When you compare the two, it's very easy to see (as you recognized) that fundamentalism is as fundamentalism does, no matter what the brand name on the cover.

Read the personal stories on the JfJ site, though, and I think you will see why the founder of the site is as fundy as many of us can be, after exiting Armstrongism: Some of the horror stories they tell about the Messianic "Jewish" movement (it isn't really, and is pretty much a closed high-demand group/system of its own) sound just like us!!!

Anonymous said...

Hebrews 4:9 There remaineth therefore a rest (keeping of the Sabbath) to the people of God.

The word translated rest in Heb 4:9is sabbatismoV, pronounced sabbatismos, which means “Sabbath rest, Sabbath observance” (Arndt and Gingrich, A Greek-English Lexicon of the New Testament).

This difinition of the Greek word sabbatismoV (sabbatismos) is confirmed by other historic works The words ‘sabbath rest’ is translated from the GK noun sabbatismos, [and is] a unique word in the NT. This term appears also in Plutarch (Superset. 3 [Moralia 166a]) for sabbath observance, and in four post-canonical Christian writings which are not dependent on Heb. 4:9” (The Anchor Bible Dictionary, Vol. 5, p. 856).

Luc said...

The context of Hebrews 4 is about the Israelite going in to the promised land as a type of sabbath rest which was not the ultimate goal that the sabbath day represented which is the seventh thousand year day which is the completion of mans six days of doing his own thing.

Seeker Of Truth said...

This is the problem: when one has preferences for truth, one will see what one wants to see.

There is a point being made in Hebrews four just as in Galatians four, but those who have a truth preference ignore the context and then the letter doesn't make sense.
Have you read the Bible Symbology article? It talks about how the symbology must be consistent, like fractals. If they don't then something is being misunderstood.

For a moment, put yourself in my shoes and look at Hebrews 4 and Galatians 4 through my eyes (nothing bad will happen to you for doing so) and see if it makes sense. Determine what the summery of what Paul's point is.

A lot of people really don't like it when I suggest going out and buying a Logic Problem puzzle book and doing all the puzzles in that book, but it is great exercise for developing, well... logic.
In Logic Problems you learn how one single sentence holds SO much information and how much can be derived from it, and THAT is a VERY useful tool when it comes to Bible study.
Remember the Karate Kid, wax on, wax off? He wanted to know how waxing Mr. Miyagi's car was going to teach him Karate. Well, that's Logic Problems.
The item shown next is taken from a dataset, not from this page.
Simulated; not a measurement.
{"formula": "K2U2ZrS6", "space_group": "C2/m", "property": "magnetic ground state among collinear orders", "method": {"name": "r²SCAN+rVV10", "program": "dft", "known_error": "On compounds of Ce, Yb and the actinides in our tests, it told rightly whether a magnet has a net moment or is an antiferromagnet in 29 of 41, and gave moments to 30 of 43 that have no magnetic order. Its competing phases and elements may have used any of our builds. Put on one zero, their energies agreed within 0.13 meV per atom in nine of ten, but about one magnetic run in fifty ended in another state."}, "notes": ["The moments are spins alone, and a site's is that within a sphere whose radius is about 0.4 of its atom's shortest bond.", "The values with spin–orbit coupling rest on a further run, with no atom moved and the spins started along c. All the others leave it out. A small change in an actinide's spin doesn't show that the coupling matters little.", "The polarisation is averaged over about 0.1 eV.", "A partly filled 5f shell has several states in r²SCAN, and a calculation can end in one that is up to 0.1 eV per atom above the lowest, with another gap and another ranking of the magnetic orders.", "The moments on uranium are the spins alone, without the orbital moment, which opposes the spin and is usually as large or larger. The real moments on uranium, and their order, may be quite different, or they may vanish.", "r²SCAN+rVV10 can give a metal moments that are too large, or that the real one lacks, and can choose the wrong order."], "caution": "Some of these results are doubtful; see the notes after them.", "structure": {"cell": {"a": 6.875, "b": 11.767, "c": 7.775, "beta": 107.18}, "sites": [["K", "4g", 0, 0.1696, 0], ["U", "4h", 0, 0.3343, 0.5], ["Zr", "2c", 0, 0, 0.5], ["S", "4i", 0.2448, 0, 0.2993], ["S", "8j", 0.2256, 0.1583, 0.7006]], "relaxed_in": "r²SCAN+rVV10", "starting_structure": "a calculated one from the Alexandria database"}, "values": {"magnetic_order": "ferromagnetic", "kind_of_order_is_decided_in_this_method": false, "net_moment_μB_per_formula_unit": 6.0, "magnetisation_T": 0.23, "site_moments_μB": {"U": 2.38, "Zr": 0.25}, "spin_polarisation_at_fermi_level_percent": 100, "whole_band_gap_of_the_insulating_spin_eV": 2.78, "with_spin_orbit": {"sizes_of_spin_moments_μB": {"U": 2.23, "Zr": 0.27}, "net_spin_moment_μB_per_formula_unit": 5.77}, "without_it_on_the_same_k_points": {"sizes_of_spin_moments_μB": {"U": 2.38, "Zr": 0.25}, "net_spin_moment_μB_per_formula_unit": 6.0}, "list_of_orders_from_another_structure_or_filling": [{"order": "spins opposed in none of the U–U pairs at 3.90 Å, half at 3.98 Å and half at 7.75 Å", "energy_meV_per_magnetic_atom": -14.4}, {"order": "parallel spins", "energy_meV_per_magnetic_atom": 0}, {"order": "spins opposed in none of the U–U pairs at 3.90 Å, none at 3.98 Å and all at 7.75 Å", "energy_meV_per_magnetic_atom": 0.1}, {"order": "spins opposed in all of the U–U pairs at 3.90 Å, half at 3.98 Å and half at 7.75 Å", "energy_meV_per_magnetic_atom": 5.3}]}, "ground_state": {"method": "r²SCAN+rVV10", "program": "dft", "energy_above_hull_meV_per_atom": 31}, "notes_on_the_results": {"notes": ["By their coarse meshes of k-points, the list's energies can be several meV off.", "The runs in the list of orders had another structure, spin state or filling of the orbitals than the ground state, so their energies don't measure the coupling of its spins.", "The magnetic order is undecided, since an order that lay near or below parallel spins in rougher runs has no final run on this structure. The values are for the lowest that has one.", "This is the lowest state found from 11 collinear starts. The list's distances and energies, per U, are from rougher runs with fewer k-points, on the structure to which parallel spins first relaxed. With the two compared states relaxed and with the full k-points, the best other state lies 22 meV per U higher. The list leaves out further states, from +7.2 up.", "Parallel spins gain 37 meV per U by a distortion that changes the crystal's symmetry, to which an opposed order led. Much of that gain may come from another filling of the f orbitals, and not from the atoms' moves.", "Another order, which lay 0.1 meV per U above parallel spins in the rougher runs, has no final run on this state's structure. So their lead may be smaller.", "It is a half-metal, with its gap in the minority spin. r²SCAN puts the filled 5f levels of uranium too high and the empty ones too low, which can close a gap, and then makes its magnetic order and spin polarisation unreliable.", "The ground state's bands, in r²SCAN+rVV10, touch or overlap only slightly, and that functional can close a real gap."]}}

Paul repeats himself, trying to explain that he is not talking about the seventh day Sabbath but of the seventh thousand year Sabbath, the Kingdom of God.

This is not the word sabbaton G4521 which IS the weekly Sabbath, it is the word G 4520 sabbarismos - the repose of Christianity (as a type of heaven). In other words: the rest that is in the Kingdom of God.
Go look at Hebrews four again, and look at the context.
I thought I explained it pretty well in this article.